Residents continued to live there for an additional three years while a new site was being prepared on more stable ground four miles (6 km) away. The new construction was supervised by the Army Corps of Engineers. They transported 54 houses and buildings by truck to the new site, to re-establish the new city at its present location. The original town site was dismantled and abandoned.
From 1975-1977, the Trans-Alaska pipeline was built to carry oil from the Prudhoe Bay oil fields in northern Alaska to a terminal in Valdez, the nearest ice-free port. Oil is loaded onto tanker ships for transport. The construction and operation of the pipeline and terminal boosted the economy of Valdez.

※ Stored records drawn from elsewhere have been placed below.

Relaxed structures from a DFT study of Ge on Ru's site at the I2 stacking fault on (0001) in Ru (P63/mmc)

They can include metastable forms and reference structures, such as a clean host or a free molecule. Learned potentials proposed many of the starting structures, and made any amorphous part.

A guest at one site (GeRu143), relaxed in r2SCAN:
144
Lattice="8.1128 -4.6839 0 0 9.3679 0 -1.3521 -0.7807 25.6536" pbc="T T T"
Ru 6.763 -3.903 2.086
Ru 2.705 -1.561 2.084
Ru 5.411 -1.561 2.089
Ru 1.353 0.781 2.099
Ru 4.057 0.782 2.086
Ru 6.762 0.782 2.089
Ru 0.001 3.123 2.084
Ru 2.705 3.122 2.086
Ru 5.408 3.122 2.087
Ru 1.354 5.467 2.089
Ru 4.058 5.465 2.089
Ru 0.001 7.808 2.086
Ru 4.06 -2.341 4.22
Ru 6.764 -2.34 4.229
Ru 0.002 0.001 4.22
Ru 2.708 0.002 4.22
Ru 5.412 0.001 4.219
Ru 1.355 2.344 4.22
Ru 4.058 2.343 4.231
Ru 6.762 2.342 4.22
Ru 0.002 4.687 4.22
Ru 2.707 4.686 4.219
Ru 5.41 4.685 4.22
Ru 1.355 7.028 4.229
Ru 6.762 -3.904 6.355
Ru 2.705 -1.561 6.353
Ru 5.413 -1.564 6.366
Ru 1.352 0.78 6.363
Ru 4.056 0.778 6.357
Ru 6.761 0.78 6.356
Ru 0.001 3.123 6.353
Ru 2.702 3.124 6.357
Ru 5.404 3.12 6.365
Ru 1.352 5.47 6.366
Ru 4.056 5.465 6.356
Ru 0 7.808 6.355
Ru 4.059 -2.342 8.466
Ru 6.768 -2.345 8.479
Ru 0.005 0.003 8.464
Ru 2.7 0.002 8.465
Ru 5.412 0 8.466
Ru 1.352 2.337 8.465
Ru 4.052 2.339 8.477
Ru 6.761 2.343 8.466
Ru 0.002 4.686 8.466
Ru 2.706 4.687 8.466
Ru 5.41 4.684 8.466
Ru 1.353 7.034 8.479
Ru 6.692 -3.918 10.616
Ru 2.736 -1.613 10.615
Ru 5.398 -1.564 10.603
Ru 4.107 0.765 10.617
Ru 6.752 0.776 10.597
Ru 5.402 3.119 10.603
Ru -0.029 3.176 10.615
Ru 2.716 3.174 10.617
Ru 1.344 5.457 10.603
Ru 4.048 5.459 10.597
Ru -0.047 7.754 10.616
Ge 1.349 0.779 10.675
Ru 5.438 -3.108 12.84
Ru 4.056 -0.773 12.828
Ru 6.768 -0.797 12.838
Ru 5.397 1.575 12.838
Ru 1.358 3.899 12.828
Ru 4.062 3.887 12.838
Ru 6.776 3.912 12.83
Ru 0.027 6.263 12.84
Ru 2.694 6.26 12.838
Ru 1.358 -0.817 12.856
Ru -0.028 1.585 12.856
Ru 2.746 1.585 12.857
Ru 4.055 -2.344 14.972
Ru 6.761 -2.344 14.962
Ru 0 0 14.97
Ru 2.703 0 14.97
Ru 5.409 -0.001 14.973
Ru 1.352 2.341 14.97
Ru 4.054 2.34 14.963
Ru 6.759 2.34 14.973
Ru -0.002 4.684 14.972
Ru 2.704 4.684 14.973
Ru 5.406 4.684 14.973
Ru 1.351 7.027 14.962
Ru 5.408 -3.122 17.084
Ru 1.351 -0.779 17.088
Ru 4.056 -0.78 17.078
Ru 6.76 -0.78 17.083
Ru 0.001 1.56 17.088
Ru 2.702 1.56 17.089
Ru 5.409 1.561 17.084
Ru 1.352 3.902 17.078
Ru 4.057 3.904 17.084
Ru 6.762 3.904 17.077
Ru 0.001 6.245 17.084
Ru 2.705 6.245 17.083
Ru 4.055 -2.344 19.223
Ru 6.757 -2.344 19.218
Ru -0.004 -0.002 19.224
Ru 2.703 -0.002 19.222
Ru 5.406 -0.003 19.224
Ru 1.35 2.342 19.222
Ru 4.054 2.34 19.217
Ru 6.758 2.341 19.222
Ru -0.002 4.683 19.223
Ru 2.701 4.683 19.224
Ru 5.407 4.682 19.222
Ru 1.349 7.024 19.218
Ru 5.408 -3.123 21.357
Ru 1.352 -0.781 21.357
Ru 4.056 -0.781 21.352
Ru 6.759 -0.781 21.355
Ru -0.001 1.561 21.357
Ru 2.704 1.561 21.358
Ru 5.407 1.56 21.354
Ru 1.351 3.903 21.352
Ru 4.055 3.902 21.354
Ru 6.76 3.903 21.353
Ru -0.001 6.245 21.357
Ru 2.703 6.245 21.355
Ru 4.055 -2.342 23.485
Ru 6.759 -2.342 23.481
Ru -0.003 -0.002 23.486
Ru 2.703 -0.001 23.484
Ru 5.406 -0.001 23.487
Ru 1.351 2.342 23.484
Ru 4.055 2.341 23.482
Ru 6.759 2.341 23.484
Ru -0.001 4.683 23.485
Ru 2.702 4.682 23.487
Ru 5.407 4.683 23.484
Ru 1.351 7.024 23.481
Ru 5.411 -3.122 25.614
Ru -1.349 -0.779 25.608
Ru 1.354 -0.779 25.61
Ru 4.058 -0.779 25.612
Ru 6.762 -0.78 25.614
Ru 0.002 1.562 25.61
Ru 2.706 1.562 25.615
Ru 5.411 1.562 25.614
Ru 1.354 3.904 25.612
Ru 4.058 3.905 25.614
Ru 0.001 6.247 25.614
Ru 2.706 6.246 25.614

A guest at one site (GeRu143), relaxed in r2SCAN:
144
Lattice="8.1128 -4.6839 0 0 9.3679 0 -1.3521 -0.7807 25.6536" pbc="T T T"
Ru 6.762 -3.903 2.089
Ru 2.704 -1.558 2.094
Ru 5.41 -1.56 2.084
Ru 1.354 0.782 2.089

The 1989 Exxon Valdez oil spill occurred as the oil tanker Exxon Valdez was leaving the terminal at Valdez full of oil. The spill occurred at Bligh Reef, about 40 km (25 mi) from Valdez. Although the oil did not reach Valdez, it devastated much of the marine life in the surrounding area. The clean-up of the oil caused a short-term boost to the economy of Valdez.

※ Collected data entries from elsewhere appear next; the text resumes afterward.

Relaxed structures: Sr3CoC3N3

Films of Sr3CoC3N3 with (0001) faces were cut to different thicknesses. Each has the bulk's composition, and bare surfaces. The in-plane lattice was held at the bulk's, and all atoms relaxed.

The (0001) surface of Sr3CoC3N3 (P63/m), 5.3 Å film, relaxed in HSE06:
20
Lattice="8.6614 0 0 -4.3307 7.501 0 0 0 15.6665" pbc="T T F"
N 2.549 0.12 6.454
C 3.303 1.091 6.45
N 7.283 2.147 6.454
C 6.066 2.315 6.45
C 3.624 4.095 6.45
N 3.16 5.234 6.454
Sr 1.132 2.753 6.586
Sr -2.513 5.145 6.586
Sr 1.381 7.105 6.586
Co 4.331 2.5 6.666
Co 0 5.001 9
Sr 2.95 0.396 9.08
Sr 6.843 2.356 9.08
Sr 3.199 4.748 9.08
N 1.17 2.267 9.213
C 0.707 3.406 9.216
C -1.735 5.186 9.216
N -2.952 5.354 9.213
C 1.028 6.41 9.216
N 1.782 7.381 9.213

The (0001) surface of Sr3CoC3N3 (P63/m), 5.3 Å film, relaxed in PBEsol:
20
Lattice="8.626 0 0 -4.313 7.4703 0 0 0 15.6665" pbc="T T F"
N 2.577 0.055 6.477
C 3.299 1.069 6.458
N 7.29 2.204 6.477
C 6.051 2.322 6.458
C 3.589 4.079 6.458
N 3.073 5.211 6.477
Sr 1.15 2.746 6.613
Sr -2.51 5.102 6.613
Sr 1.36 7.093 6.613
Co 4.313 2.49 6.663
Co 0 4.98 9.003
Sr 2.953 0.377 9.053
Sr 6.823 2.368 9.053
Sr 3.163 4.725 9.053
N 1.24 2.259 9.19
C 0.724 3.391 9.209
C -1.738 5.148 9.209
N -2.977 5.266 9.19
C 1.014 6.401 9.209
N 1.736 7.415 9.19

The (0001) surface of Sr3CoC3N3 (P63/m), 5.3 Å film, relaxed in r2SCAN:
20
Lattice="8.6792 0 0 -4.3396 7.5164 0 0 0 15.6665" pbc="T T F"
N 2.559 0.11 6.467
C 3.319 1.088 6.461
N 7.304 2.161 6.467
C 6.077 2.33 6.461
C 3.623 4.098 6.461
N 3.155 5.245 6.467
Sr 1.136 2.737 6.588
Sr -2.537 5.165 6.588
Sr 1.402 7.132 6.588
Co 4.34 2.505 6.67
Co 0 5.011 8.997
Sr 2.938 0.385 9.078
Sr 6.877 2.352 9.078
Sr 3.204 4.78 9.078
N 1.184 2.272 9.2
C 0.717 3.418 9.206
C -1.738 5.186 9.206
N -2.964 5.355 9.2
C 1.021 6.428 9.206
N 1.78 7.406 9.2

The (0001) surface of Sr3CoC3N3 (P63/m), 5.3 Å film, relaxed in r2SCAN+rVV10:
20
Lattice="8.6476 0 0 -4.3238 7.489 0 0 0 15.6665" pbc="T T F"
N 2.54 0.108 6.468
C 3.304 1.083 6.467
N 7.284 2.146 6.468
C 6.058 2.319 6.467
C 3.61 4.087 6.467
N 3.147 5.235 6.468
Sr 1.13 2.729 6.585
Sr -2.526 5.146 6.585
Sr 1.396 7.104 6.585
Co 4.324 2.496 6.682
Co 0 4.993 8.984
Sr 2.928 0.385 9.081
Sr 6.85 2.343 9.081
Sr 3.193 4.76 9.081
N 1.177 2.254 9.198
C 0.714 3.402 9.2
C -1.734 5.17 9.2
N -2.96 5.343 9.198
C 1.02 6.406 9.2
N 1.783 7.381 9.198

The (0001) surface of Sr3CoC3N3 (P63/m), 8.0 Å film, relaxed in HSE06:
30
Lattice="8.6614 0 0 -4.3307 7.501 0 0 0 18.333" pbc="T T F"
N 2.589 0.086 6.432
C 3.355 1.053 6.409
N 7.292 2.199 6.432
C 6.072 2.379 6.409
C 3.565 4.069 6.409
N 3.111 5.215 6.432
Co 4.331 2.5 6.568
Sr 1.141 2.601 6.568
Sr -2.648 5.212 6.568
Sr 1.507 7.188 6.568
Sr 3.066 0.532 9.167
N 1.071 2.23 9.167
Sr 6.667 2.389 9.167
C 0.632 3.383 9.167
Sr 3.259 4.58 9.167
Co 0 5.001 9.167
C -1.718 5.262 9.167
N -2.934 5.458 9.167
C 1.085 6.357 9.167
N 1.864 7.313 9.167
Co 4.331 2.5 11.765
Sr 1.141 2.601 11.765
Sr -2.648 5.212 11.765
Sr 1.507 7.188 11.765
N 2.589 0.086 11.901
C 3.355 1.053 11.924
N 7.292 2.199 11.901
C 6.072 2.379 11.924
C 3.565 4.069 11.924
N 3.111 5.215 11.901

The (0001) surface of Sr3CoC3N3 (P63/m), 8.0 Å film, relaxed in PBEsol:
30
Lattice="8.626 0 0 -4.313 7.4703 0 0 0 18.333" pbc="T T F"
C 3.345 1.037 6.444
C 6.056 2.378 6.444
C 3.539 4.055 6.444
N 2.546 0.081 6.475
N 7.283 2.164 6.475
N 3.111 5.225 6.475
Co 4.313 2.49 6.601
Sr 1.138 2.551 6.606
Sr -2.673 5.21 6.606
Sr 1.535 7.18 6.606
Sr 3.067 0.506 9.167
N 1.116 2.207 9.167
Sr 6.655 2.403 9.167
C 0.641 3.361 9.167
Sr 3.218 4.561 9.167
Co 0 4.98 9.167
C -1.723 5.235 9.167
N -2.96 5.401 9.167
C 1.082 6.345 9.167
N 1.844 7.333 9.167
Co 4.313 2.49 11.733
Sr 1.138 2.551 11.727
Sr -2.673 5.21 11.727
Sr 1.535 7.18 11.727
N 2.546 0.081 11.858
C 3.345 1.037 11.889
N 7.283 2.164 11.858
C 6.056 2.378 11.889
C 3.539 4.055 11.889
N 3.111 5.225 11.858

The (0001) surface of Sr3CoC3N3 (P63/m), 8.0 Å film, relaxed in r2SCAN:
30
Lattice="8.6792 0 0 -4.3396 7.5164 0 0 0 18.333" pbc="T T F"
C 3.365 1.055 6.42
C 6.083 2.387 6.42
C 3.571 4.075 6.42
N 2.584 0.09 6.451
N 7.309 2.193 6.451
N 3.126 5.233 6.451
Co 4.34 2.505 6.572
Sr 1.137 2.59 6.57
Sr -2.665 5.237 6.57
Sr 1.528 7.206 6.57
Sr 3.066 0.522 9.167
N 1.092 2.236 9.167
Sr 6.695 2.394 9.167
C 0.642 3.392 9.167
Sr 3.258 4.601 9.167
Co 0 5.011 9.167
C -1.723 5.264 9.167
N -2.949 5.453 9.167
C 1.081 6.376 9.167
N 1.858 7.344 9.167
Co 4.34 2.505 11.761
Sr 1.137 2.59 11.763
Sr -2.665 5.237 11.763
Sr 1.528 7.206 11.763
N 2.584 0.09 11.882
C 3.365 1.055 11.913
N 7.309 2.193 11.882
C 6.083 2.387 11.913
C 3.571 4.075 11.913
N 3.126 5.233 11.882

The (0001) surface of Sr3CoC3N3 (P63/m), 8.0 Å film, relaxed in r2SCAN+rVV10:
30
Lattice="8.6476 0 0 -4.3238 7.489 0 0 0 18.333" pbc="T T F"
C 3.352 1.048 6.429
C 6.064 2.379 6.429
C 3.556 4.062 6.429
N 2.572 0.084 6.457
N 7.289 2.186 6.457
N 3.11 5.22 6.457
Co 4.324 2.496 6.585
Sr 1.134 2.586 6.574
Sr -2.651 5.214 6.574
Sr 1.517 7.178 6.574
Sr 3.05 0.518 9.167
N 1.08 2.215 9.167
Sr 6.674 2.383 9.167
C 0.639 3.375 9.167
Sr 3.247 4.589 9.167
Co 0 4.993 9.167
C -1.721 5.248 9.167
N -2.945 5.446 9.167
C 1.082 6.355 9.167
N 1.865 7.317 9.167
Co 4.324 2.496 11.748
Sr 1.134 2.586 11.759
Sr -2.651 5.214 11.759
Sr 1.517 7.178 11.759
N 2.572 0.084 11.876
C 3.352 1.048 11.904
N 7.289 2.186 11.876
C 6.064 2.379 11.904
C 3.556 4.062 11.904
N 3.11 5.22 11.876

The (0001) surface of Sr3CoC3N3 (P63/m), 10.7 Å film, relaxed in HSE06:
40
Lattice="8.6614 0 0 -4.3307 7.501 0 0 0 20.9995" pbc="T T F"
N 2.611 0.069 6.412
C 3.345 1.059 6.396
N 7.296 2.227 6.412
C 6.071 2.367 6.396
C 3.576 4.075 6.396
N 3.085 5.205 6.412
Co 4.331 2.5 6.569
Sr 1.148 2.67 6.55
Sr -2.592 5.172 6.55
Sr 1.444 7.16 6.55
Sr 2.99 0.516 9.13
N 1.069 2.234 9.141
Sr 6.719 2.331 9.13
C 0.65 3.39 9.149
Sr 3.283 4.653 9.13
Co 0 5.001 9.132
C -1.72 5.244 9.149
N -2.93 5.458 9.141
C 1.07 6.369 9.149
N 1.861 7.309 9.141
N 2.469 0.192 11.858
C 3.26 1.132 11.851
N 7.261 2.043 11.858
C 6.051 2.257 11.851
Co 4.331 2.5 11.868
Sr 1.048 2.848 11.87
C 3.681 4.111 11.851
Sr -2.388 5.17 11.87
N 3.262 5.267 11.858
Sr 1.341 6.985 11.87
Sr 2.886 0.341 14.449
Sr 6.923 2.329 14.449
Sr 3.183 4.831 14.449
Co 0 5.001 14.431
N 1.246 2.296 14.587
C 0.755 3.426 14.603
C -1.741 5.134 14.603
N -2.965 5.274 14.587
C 0.986 6.441 14.603
N 1.719 7.432 14.587

The (0001) surface of Sr3CoC3N3 (P63/m), 10.7 Å film, relaxed in PBEsol:
40
Lattice="8.626 0 0 -4.313 7.4703 0 0 0 20.9995" pbc="T T F"
C 3.333 1.045 6.45
C 6.054 2.364 6.45
C 3.552 4.061 6.45
N 2.651 0.004 6.466
N 7.297 2.294 6.466
N 2.991 5.173 6.466
Co 4.313 2.49 6.629
Sr 1.16 2.707 6.601
Sr -2.549 5.113 6.601
Sr 1.389 7.121 6.601
Sr 2.972 0.492 9.144
Sr 6.714 2.328 9.144
Sr 3.253 4.65 9.144
N 1.096 2.208 9.155
C 0.659 3.371 9.176
Co 0 4.98 9.159
C -1.723 5.214 9.176
N -2.949 5.417 9.155
C 1.064 6.355 9.176
N 1.852 7.316 9.155
N 2.461 0.155 11.844
C 3.249 1.115 11.824
N 7.262 2.054 11.844
C 6.036 2.256 11.824
Co 4.313 2.49 11.84
C 3.654 4.099 11.824
N 3.217 5.262 11.844
Sr 1.06 2.82 11.855
Sr -2.401 5.142 11.855
Sr 1.341 6.978 11.855
Sr 2.924 0.349 14.399
Sr 6.862 2.358 14.399
Sr 3.153 4.764 14.399
Co 0 4.98 14.37
N 1.322 2.297 14.534
C 0.761 3.409 14.55
C -1.741 5.107 14.55
N -2.984 5.177 14.534
C 0.98 6.425 14.55
N 1.662 7.467 14.534

The (0001) surface of Sr3CoC3N3 (P63/m), 10.7 Å film, relaxed in r2SCAN:
40
Lattice="8.6792 0 0 -4.3396 7.5164 0 0 0 20.9995" pbc="T T F"
N 2.597 0.08 6.435
C 3.354 1.063 6.417
N 7.311 2.209 6.435
C 6.082 2.374 6.417
C 3.583 4.08 6.417
N 3.111 5.227 6.435
Co 4.34 2.505 6.585
Sr 1.143 2.648 6.553
Sr -2.617 5.203 6.553
Sr 1.475 7.182 6.553
Sr 2.988 0.506 9.137
N 1.088 2.241 9.147
Sr 6.747 2.335 9.137
C 0.659 3.402 9.147
Sr 3.283 4.676 9.137
Co 0 5.011 9.121
C -1.723 5.245 9.147
N -2.943 5.454 9.147
C 1.064 6.387 9.147
N 1.855 7.338 9.147
N 2.485 0.178 11.852
C 3.276 1.13 11.853
N 7.283 2.063 11.852
C 6.063 2.272 11.853
Co 4.34 2.505 11.878
Sr 1.056 2.841 11.863
C 3.68 4.115 11.853
Sr -2.407 5.181 11.863
N 3.251 5.276 11.852
Sr 1.351 7.011 11.863
Sr 2.865 0.335 14.446
Sr 6.957 2.314 14.446
Sr 3.197 4.868 14.446
Co 0 5.011 14.414
N 1.229 2.289 14.564
C 0.757 3.436 14.583
C -1.742 5.143 14.583
N -2.972 5.308 14.564
C 0.985 6.454 14.583
N 1.743 7.436 14.564

The (0001) surface of Sr3CoC3N3 (P63/m), 10.7 Å film, relaxed in r2SCAN+rVV10:
40
Lattice="8.6476 0 0 -4.3238 7.489 0 0 0 20.9995" pbc="T T F"
N 2.577 0.079 6.446
C 3.339 1.057 6.432
N 7.291 2.192 6.446
C 6.062 2.363 6.432
C 3.57 4.068 6.432
N 3.103 5.218 6.446
Co 4.324 2.496 6.605
Sr 1.138 2.64 6.563
Sr -2.607 5.183 6.563
Sr 1.469 7.155 6.563
Sr 2.977 0.502 9.145
Sr 6.724 2.327 9.145
Sr 3.27 4.66 9.145
Co 0 4.993 9.123
N 1.079 2.221 9.156
C 0.657 3.384 9.151
C -1.721 5.228 9.151
N -2.94 5.444 9.156
C 1.064 6.366 9.151
N 1.861 7.313 9.156
N 2.463 0.176 11.843
C 3.259 1.123 11.849
N 7.264 2.045 11.843
C 6.045 2.261 11.849
C 3.667 4.105 11.849
N 3.245 5.268 11.843
Co 4.324 2.496 11.877
Sr 1.054 2.829 11.855
Sr -2.4 5.162 11.855
Sr 1.347 6.987 11.855
Sr 2.855 0.334 14.437
Sr 6.931 2.306 14.437
Sr 3.185 4.849 14.437
Co 0 4.993 14.395
N 1.22 2.271 14.553
C 0.754 3.421 14.567
C -1.739 5.126 14.567
N -2.967 5.297 14.553
C 0.984 6.432 14.567
N 1.747 7.41 14.553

Valdez is located at 61°7?51?N 146°20?54?W. According to the United States Census Bureau, the city has a total area of 277.1 square miles (718 km2), of which, 222.0 square miles (575 km2) of it is land and 55.1 square miles (143 km2) of it (19.88%) is water.
Valdez is located near the head of a deep fjord in the Prince William Sound in Alaska. It is surrounded by the Chugach Mountains, which are heavily glaciated. Valdez is the northernmost port in North America that is ice-free year-round. The northernmost point of the coastal Pacific temperate rain forest is in Valdez, on Blueberry Hill. Despite the presence of temperate rainforest, Valdez under the Koppen climate classification has a subarctic climate (Dfc): its winters, though much warmer than most climates of this type, are not sufficiently mild, as those of, say, Ketchikan or Kodiak are, to fit into the oceanic or subpolar oceanic climate category.
According to the Weather Channel and NOAA, Valdez is the snowiest place in the United States, with an average of almost 300 inches per year. In winters past, they have had years when more than 100 inches of snow fell in 5 separate months (not in the same year).
Despite its small size, Valdez was at one time home to two weekly newspapers, the Valdez Star and the Valdez Vanguard. In 2004, the Star bought out the Vanguard. Valdez is also home to radio broadcasters KCHU, KVAK, KVAK-FM.
Valdez is also home to the Last Frontier Theatre Conference, hosted by the Prince William Sound Community College. The annual conference attracts playwrights and actors from around the United States.
It is used as a loose base for a multiplayer level titled "Midnight Sun" in the Armored Fury expansion for the 2005 video game Battlefield 2.
In the 2010 video game Battlefield: Bad Company 2 under the name "Port Valdez" is an available multiplayer map. The map landscape is based on the Valdez Marine Terminal with some modifications.
On Deadly Ground (1994) was filmed near Worthington Glacier, Alaska, as well as the Valdez Civic Center and Valdez Airport, and 30 miles (48 km) outside Valdez on Thompson Pass in the Chugach Mountains.